> The problem
Return only the lines of the listing below that run from the line with "At the VASP (PBEsol with" through the line with "According to r²SCAN, K2NiP", both ends included, exactly as written.

> Exercise input

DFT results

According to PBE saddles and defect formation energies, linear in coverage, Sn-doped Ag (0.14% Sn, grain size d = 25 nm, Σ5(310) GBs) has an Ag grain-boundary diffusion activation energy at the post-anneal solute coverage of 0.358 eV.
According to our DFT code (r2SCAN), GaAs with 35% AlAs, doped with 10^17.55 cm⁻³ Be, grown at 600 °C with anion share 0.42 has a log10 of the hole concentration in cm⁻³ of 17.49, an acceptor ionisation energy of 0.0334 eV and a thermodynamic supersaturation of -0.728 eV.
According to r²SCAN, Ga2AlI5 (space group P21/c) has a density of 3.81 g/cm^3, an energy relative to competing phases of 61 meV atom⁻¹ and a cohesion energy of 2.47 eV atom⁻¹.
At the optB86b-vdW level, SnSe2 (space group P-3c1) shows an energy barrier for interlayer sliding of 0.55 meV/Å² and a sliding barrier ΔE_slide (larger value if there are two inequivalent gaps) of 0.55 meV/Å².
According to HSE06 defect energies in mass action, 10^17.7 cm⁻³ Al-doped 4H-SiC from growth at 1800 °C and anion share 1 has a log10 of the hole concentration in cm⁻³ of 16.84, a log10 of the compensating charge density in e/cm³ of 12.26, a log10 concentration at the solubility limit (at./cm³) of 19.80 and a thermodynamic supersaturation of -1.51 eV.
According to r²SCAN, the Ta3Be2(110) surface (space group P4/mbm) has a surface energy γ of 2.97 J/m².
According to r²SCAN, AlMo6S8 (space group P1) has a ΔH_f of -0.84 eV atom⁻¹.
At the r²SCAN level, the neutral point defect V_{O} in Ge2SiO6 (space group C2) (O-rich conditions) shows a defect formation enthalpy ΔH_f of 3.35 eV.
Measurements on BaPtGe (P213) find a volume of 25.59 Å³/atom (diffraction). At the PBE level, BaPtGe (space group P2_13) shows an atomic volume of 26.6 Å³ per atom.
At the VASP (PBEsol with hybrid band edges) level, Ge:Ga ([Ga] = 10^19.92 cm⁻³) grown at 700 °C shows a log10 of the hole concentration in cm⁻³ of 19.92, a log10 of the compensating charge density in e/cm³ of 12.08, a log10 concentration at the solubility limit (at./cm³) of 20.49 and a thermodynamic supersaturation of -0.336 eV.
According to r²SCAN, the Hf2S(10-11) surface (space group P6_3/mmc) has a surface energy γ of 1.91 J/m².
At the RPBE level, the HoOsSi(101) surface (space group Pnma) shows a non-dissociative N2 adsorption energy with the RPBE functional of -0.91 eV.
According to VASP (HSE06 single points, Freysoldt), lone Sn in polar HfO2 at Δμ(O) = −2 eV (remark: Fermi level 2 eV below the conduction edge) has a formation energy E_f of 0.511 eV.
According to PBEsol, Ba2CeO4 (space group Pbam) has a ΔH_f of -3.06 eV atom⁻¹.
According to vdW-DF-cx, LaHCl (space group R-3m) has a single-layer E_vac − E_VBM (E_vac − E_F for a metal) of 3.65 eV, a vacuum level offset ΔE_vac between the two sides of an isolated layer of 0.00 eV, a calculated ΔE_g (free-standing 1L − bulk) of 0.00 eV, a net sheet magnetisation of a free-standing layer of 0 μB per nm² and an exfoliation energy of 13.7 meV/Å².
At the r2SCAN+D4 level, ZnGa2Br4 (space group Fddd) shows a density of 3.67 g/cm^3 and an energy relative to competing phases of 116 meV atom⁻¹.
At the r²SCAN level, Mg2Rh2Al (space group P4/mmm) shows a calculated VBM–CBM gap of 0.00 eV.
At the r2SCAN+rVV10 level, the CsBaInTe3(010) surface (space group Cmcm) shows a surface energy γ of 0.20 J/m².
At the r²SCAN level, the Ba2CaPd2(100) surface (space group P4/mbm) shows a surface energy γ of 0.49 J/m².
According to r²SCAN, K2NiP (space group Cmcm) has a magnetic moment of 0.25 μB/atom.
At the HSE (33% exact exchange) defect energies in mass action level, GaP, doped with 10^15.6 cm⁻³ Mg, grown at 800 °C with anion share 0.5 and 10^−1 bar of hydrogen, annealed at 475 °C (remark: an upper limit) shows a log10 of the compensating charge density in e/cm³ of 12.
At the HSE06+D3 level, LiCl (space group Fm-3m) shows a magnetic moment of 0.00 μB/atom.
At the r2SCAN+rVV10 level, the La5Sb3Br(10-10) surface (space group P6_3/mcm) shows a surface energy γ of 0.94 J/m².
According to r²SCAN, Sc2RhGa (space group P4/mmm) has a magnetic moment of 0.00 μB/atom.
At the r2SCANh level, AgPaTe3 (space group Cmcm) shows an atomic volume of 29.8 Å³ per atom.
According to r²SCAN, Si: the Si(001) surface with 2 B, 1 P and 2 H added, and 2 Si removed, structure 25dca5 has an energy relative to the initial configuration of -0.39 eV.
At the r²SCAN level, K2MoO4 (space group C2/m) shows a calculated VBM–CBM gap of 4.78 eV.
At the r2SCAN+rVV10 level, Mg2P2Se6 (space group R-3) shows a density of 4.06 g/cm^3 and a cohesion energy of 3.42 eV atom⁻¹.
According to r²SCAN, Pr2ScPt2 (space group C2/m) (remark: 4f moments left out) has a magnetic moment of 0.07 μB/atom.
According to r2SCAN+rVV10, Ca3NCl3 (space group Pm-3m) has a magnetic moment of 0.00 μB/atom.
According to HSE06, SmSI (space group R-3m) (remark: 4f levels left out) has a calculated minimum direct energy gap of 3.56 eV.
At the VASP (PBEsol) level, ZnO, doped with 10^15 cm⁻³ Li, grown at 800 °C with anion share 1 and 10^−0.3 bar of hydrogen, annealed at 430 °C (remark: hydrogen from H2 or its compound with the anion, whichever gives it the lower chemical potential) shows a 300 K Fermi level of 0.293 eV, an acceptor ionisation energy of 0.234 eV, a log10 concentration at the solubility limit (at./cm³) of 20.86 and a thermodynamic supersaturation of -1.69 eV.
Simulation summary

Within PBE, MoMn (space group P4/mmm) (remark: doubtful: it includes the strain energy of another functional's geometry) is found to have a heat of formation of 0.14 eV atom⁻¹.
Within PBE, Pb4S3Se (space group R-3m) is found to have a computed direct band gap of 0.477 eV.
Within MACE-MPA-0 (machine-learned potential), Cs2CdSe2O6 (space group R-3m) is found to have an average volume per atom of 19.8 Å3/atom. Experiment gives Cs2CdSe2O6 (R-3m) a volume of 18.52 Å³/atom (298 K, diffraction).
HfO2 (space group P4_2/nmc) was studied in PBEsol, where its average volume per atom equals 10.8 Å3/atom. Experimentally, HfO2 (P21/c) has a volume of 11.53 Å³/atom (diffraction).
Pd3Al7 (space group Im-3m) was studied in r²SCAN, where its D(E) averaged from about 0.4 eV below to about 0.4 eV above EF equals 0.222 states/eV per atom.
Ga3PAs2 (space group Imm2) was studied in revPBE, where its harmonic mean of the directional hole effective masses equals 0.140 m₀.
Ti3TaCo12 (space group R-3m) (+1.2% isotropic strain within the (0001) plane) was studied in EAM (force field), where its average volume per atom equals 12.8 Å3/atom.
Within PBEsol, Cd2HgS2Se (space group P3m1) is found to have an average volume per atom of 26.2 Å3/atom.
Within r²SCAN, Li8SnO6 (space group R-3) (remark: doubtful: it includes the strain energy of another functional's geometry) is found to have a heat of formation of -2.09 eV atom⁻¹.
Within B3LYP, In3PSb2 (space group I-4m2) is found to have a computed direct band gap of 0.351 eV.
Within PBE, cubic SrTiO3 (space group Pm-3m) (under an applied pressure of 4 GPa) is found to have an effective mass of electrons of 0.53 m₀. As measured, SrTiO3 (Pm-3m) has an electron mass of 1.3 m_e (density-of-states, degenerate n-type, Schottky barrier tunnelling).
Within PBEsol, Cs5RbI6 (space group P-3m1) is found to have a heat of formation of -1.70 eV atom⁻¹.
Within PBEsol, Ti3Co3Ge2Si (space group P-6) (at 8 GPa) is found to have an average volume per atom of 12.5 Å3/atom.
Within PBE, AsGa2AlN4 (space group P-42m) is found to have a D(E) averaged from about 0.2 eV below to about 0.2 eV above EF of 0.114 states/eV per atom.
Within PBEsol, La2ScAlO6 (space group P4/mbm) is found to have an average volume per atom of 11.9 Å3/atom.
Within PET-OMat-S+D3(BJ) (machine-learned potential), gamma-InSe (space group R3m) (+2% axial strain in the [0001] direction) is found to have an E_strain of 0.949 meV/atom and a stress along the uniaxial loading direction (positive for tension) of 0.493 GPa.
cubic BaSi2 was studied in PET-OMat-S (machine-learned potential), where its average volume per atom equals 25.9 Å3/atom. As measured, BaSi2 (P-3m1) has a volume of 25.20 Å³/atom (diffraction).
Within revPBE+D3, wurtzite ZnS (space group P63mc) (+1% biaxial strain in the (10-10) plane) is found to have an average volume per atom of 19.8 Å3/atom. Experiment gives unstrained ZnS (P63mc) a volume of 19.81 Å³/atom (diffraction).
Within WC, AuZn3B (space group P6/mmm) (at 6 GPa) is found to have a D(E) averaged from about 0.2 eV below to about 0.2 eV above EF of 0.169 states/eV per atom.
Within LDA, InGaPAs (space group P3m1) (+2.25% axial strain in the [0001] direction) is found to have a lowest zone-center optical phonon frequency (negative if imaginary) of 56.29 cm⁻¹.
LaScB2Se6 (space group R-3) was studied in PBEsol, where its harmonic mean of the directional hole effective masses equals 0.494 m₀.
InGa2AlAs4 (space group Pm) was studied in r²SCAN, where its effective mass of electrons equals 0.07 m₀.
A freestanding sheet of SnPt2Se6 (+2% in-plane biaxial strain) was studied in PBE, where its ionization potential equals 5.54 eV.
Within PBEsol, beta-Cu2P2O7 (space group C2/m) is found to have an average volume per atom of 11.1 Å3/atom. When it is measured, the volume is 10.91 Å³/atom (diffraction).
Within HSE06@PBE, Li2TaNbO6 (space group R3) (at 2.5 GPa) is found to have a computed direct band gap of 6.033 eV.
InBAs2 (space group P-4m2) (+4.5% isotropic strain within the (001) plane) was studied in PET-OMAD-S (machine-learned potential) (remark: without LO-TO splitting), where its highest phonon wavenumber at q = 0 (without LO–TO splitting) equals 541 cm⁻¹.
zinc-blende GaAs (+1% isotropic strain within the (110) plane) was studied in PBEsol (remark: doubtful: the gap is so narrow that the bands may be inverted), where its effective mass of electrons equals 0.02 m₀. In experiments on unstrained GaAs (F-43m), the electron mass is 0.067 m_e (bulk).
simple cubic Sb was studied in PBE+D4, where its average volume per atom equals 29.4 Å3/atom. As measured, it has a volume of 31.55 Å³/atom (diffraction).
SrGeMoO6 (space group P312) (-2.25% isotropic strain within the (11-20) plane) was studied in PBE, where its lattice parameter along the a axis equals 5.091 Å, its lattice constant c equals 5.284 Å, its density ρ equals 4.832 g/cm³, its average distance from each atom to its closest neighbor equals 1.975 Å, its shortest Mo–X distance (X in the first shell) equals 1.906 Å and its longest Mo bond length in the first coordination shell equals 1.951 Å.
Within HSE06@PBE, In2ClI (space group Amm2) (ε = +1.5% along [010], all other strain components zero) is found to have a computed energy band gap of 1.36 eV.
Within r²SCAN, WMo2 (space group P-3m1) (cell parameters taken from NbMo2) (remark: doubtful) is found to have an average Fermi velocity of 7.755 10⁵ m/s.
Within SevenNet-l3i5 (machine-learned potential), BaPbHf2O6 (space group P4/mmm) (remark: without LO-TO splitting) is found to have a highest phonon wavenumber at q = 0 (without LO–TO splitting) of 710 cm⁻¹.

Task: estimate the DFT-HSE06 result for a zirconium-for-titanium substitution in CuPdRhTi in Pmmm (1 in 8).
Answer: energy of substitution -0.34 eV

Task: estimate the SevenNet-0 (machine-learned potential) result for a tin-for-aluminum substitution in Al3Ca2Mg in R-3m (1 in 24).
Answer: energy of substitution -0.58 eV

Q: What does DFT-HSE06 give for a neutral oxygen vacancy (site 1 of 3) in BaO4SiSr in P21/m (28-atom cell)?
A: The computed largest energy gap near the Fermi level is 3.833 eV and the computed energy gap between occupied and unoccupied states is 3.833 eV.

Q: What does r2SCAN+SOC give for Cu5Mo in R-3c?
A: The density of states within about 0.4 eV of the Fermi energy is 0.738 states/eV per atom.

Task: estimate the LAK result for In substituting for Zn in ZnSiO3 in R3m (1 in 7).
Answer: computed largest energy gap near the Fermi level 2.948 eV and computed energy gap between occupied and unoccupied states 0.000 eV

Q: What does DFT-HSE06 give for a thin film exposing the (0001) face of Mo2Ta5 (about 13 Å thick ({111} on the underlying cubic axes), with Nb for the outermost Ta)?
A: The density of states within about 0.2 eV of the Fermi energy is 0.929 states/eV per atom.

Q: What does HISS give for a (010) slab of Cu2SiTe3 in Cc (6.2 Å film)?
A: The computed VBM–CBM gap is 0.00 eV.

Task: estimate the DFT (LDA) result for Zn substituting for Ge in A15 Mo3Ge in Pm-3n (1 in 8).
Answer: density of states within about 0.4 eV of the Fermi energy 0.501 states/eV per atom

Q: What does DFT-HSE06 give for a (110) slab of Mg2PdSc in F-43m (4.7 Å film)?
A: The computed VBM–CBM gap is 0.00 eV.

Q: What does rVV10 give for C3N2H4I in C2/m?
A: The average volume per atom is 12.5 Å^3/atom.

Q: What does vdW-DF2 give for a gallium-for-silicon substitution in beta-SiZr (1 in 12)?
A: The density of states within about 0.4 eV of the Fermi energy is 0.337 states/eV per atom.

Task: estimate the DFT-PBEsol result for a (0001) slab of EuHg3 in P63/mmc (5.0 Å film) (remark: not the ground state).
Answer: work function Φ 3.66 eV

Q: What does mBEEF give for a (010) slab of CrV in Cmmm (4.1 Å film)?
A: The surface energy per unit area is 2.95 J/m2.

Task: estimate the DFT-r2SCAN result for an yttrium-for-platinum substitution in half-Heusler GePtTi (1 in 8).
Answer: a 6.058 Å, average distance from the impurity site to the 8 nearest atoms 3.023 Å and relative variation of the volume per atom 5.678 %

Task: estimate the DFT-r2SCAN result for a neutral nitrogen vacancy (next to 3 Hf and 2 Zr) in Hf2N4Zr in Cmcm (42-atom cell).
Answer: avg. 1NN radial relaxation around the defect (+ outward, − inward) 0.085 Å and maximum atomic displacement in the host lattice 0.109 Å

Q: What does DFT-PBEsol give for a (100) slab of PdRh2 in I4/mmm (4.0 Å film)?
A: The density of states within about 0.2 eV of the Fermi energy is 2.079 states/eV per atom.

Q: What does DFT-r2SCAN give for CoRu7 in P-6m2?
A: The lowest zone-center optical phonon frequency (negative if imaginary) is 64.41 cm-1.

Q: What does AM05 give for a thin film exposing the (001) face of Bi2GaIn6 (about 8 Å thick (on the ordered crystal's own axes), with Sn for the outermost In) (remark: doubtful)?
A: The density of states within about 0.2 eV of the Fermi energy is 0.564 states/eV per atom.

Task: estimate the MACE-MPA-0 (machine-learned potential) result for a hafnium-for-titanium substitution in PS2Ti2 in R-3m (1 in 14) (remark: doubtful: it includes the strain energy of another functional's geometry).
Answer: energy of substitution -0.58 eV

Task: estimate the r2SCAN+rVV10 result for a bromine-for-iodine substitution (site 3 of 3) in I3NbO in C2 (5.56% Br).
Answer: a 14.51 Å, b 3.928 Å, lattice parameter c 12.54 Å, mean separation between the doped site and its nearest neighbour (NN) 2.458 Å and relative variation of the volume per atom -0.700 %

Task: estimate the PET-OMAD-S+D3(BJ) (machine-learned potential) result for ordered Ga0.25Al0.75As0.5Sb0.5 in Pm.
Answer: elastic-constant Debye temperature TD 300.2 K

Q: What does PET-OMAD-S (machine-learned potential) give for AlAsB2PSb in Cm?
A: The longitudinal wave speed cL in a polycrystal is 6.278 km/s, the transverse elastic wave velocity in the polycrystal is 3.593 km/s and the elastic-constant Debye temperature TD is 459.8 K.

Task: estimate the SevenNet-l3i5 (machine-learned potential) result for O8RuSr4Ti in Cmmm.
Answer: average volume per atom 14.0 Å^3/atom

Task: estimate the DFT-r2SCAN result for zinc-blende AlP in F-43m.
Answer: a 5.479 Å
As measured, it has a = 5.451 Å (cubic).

> Response below
At the VASP (PBEsol with hybrid band edges) level, Ge:Ga ([Ga] = 10^19.92 cm⁻³) grown at 700 °C shows a log10 of the hole concentration in cm⁻³ of 19.92, a log10 of the compensating charge density in e/cm³ of 12.08, a log10 concentration at the solubility limit (at./cm³) of 20.49 and a thermodynamic supersaturation of -0.336 eV.
According to r²SCAN, the Hf2S(10-11) surface (space group P6_3/mmc) has a surface energy γ of 1.91 J/m².
At the RPBE level, the HoOsSi(101) surface (space group Pnma) shows a non-dissociative N2 adsorption energy with the RPBE functional of -0.91 eV.
According to VASP (HSE06 single points, Freysoldt), lone Sn in polar HfO2 at Δμ(O) = −2 eV (remark: Fermi level 2 eV below the conduction edge) has a formation energy E_f of 0.511 eV.
According to PBEsol, Ba2CeO4 (space group Pbam) has a ΔH_f of -3.06 eV atom⁻¹.
According to vdW-DF-cx, LaHCl (space group R-3m) has a single-layer E_vac − E_VBM (E_vac − E_F for a metal) of 3.65 eV, a vacuum level offset ΔE_vac between the two sides of an isolated layer of 0.00 eV, a calculated ΔE_g (free-standing 1L − bulk) of 0.00 eV, a net sheet magnetisation of a free-standing layer of 0 μB per nm² and an exfoliation energy of 13.7 meV/Å².
At the r2SCAN+D4 level, ZnGa2Br4 (space group Fddd) shows a density of 3.67 g/cm^3 and an energy relative to competing phases of 116 meV atom⁻¹.
At the r²SCAN level, Mg2Rh2Al (space group P4/mmm) shows a calculated VBM–CBM gap of 0.00 eV.
At the r2SCAN+rVV10 level, the CsBaInTe3(010) surface (space group Cmcm) shows a surface energy γ of 0.20 J/m².
At the r²SCAN level, the Ba2CaPd2(100) surface (space group P4/mbm) shows a surface energy γ of 0.49 J/m².
According to r²SCAN, K2NiP (space group Cmcm) has a magnetic moment of 0.25 μB/atom.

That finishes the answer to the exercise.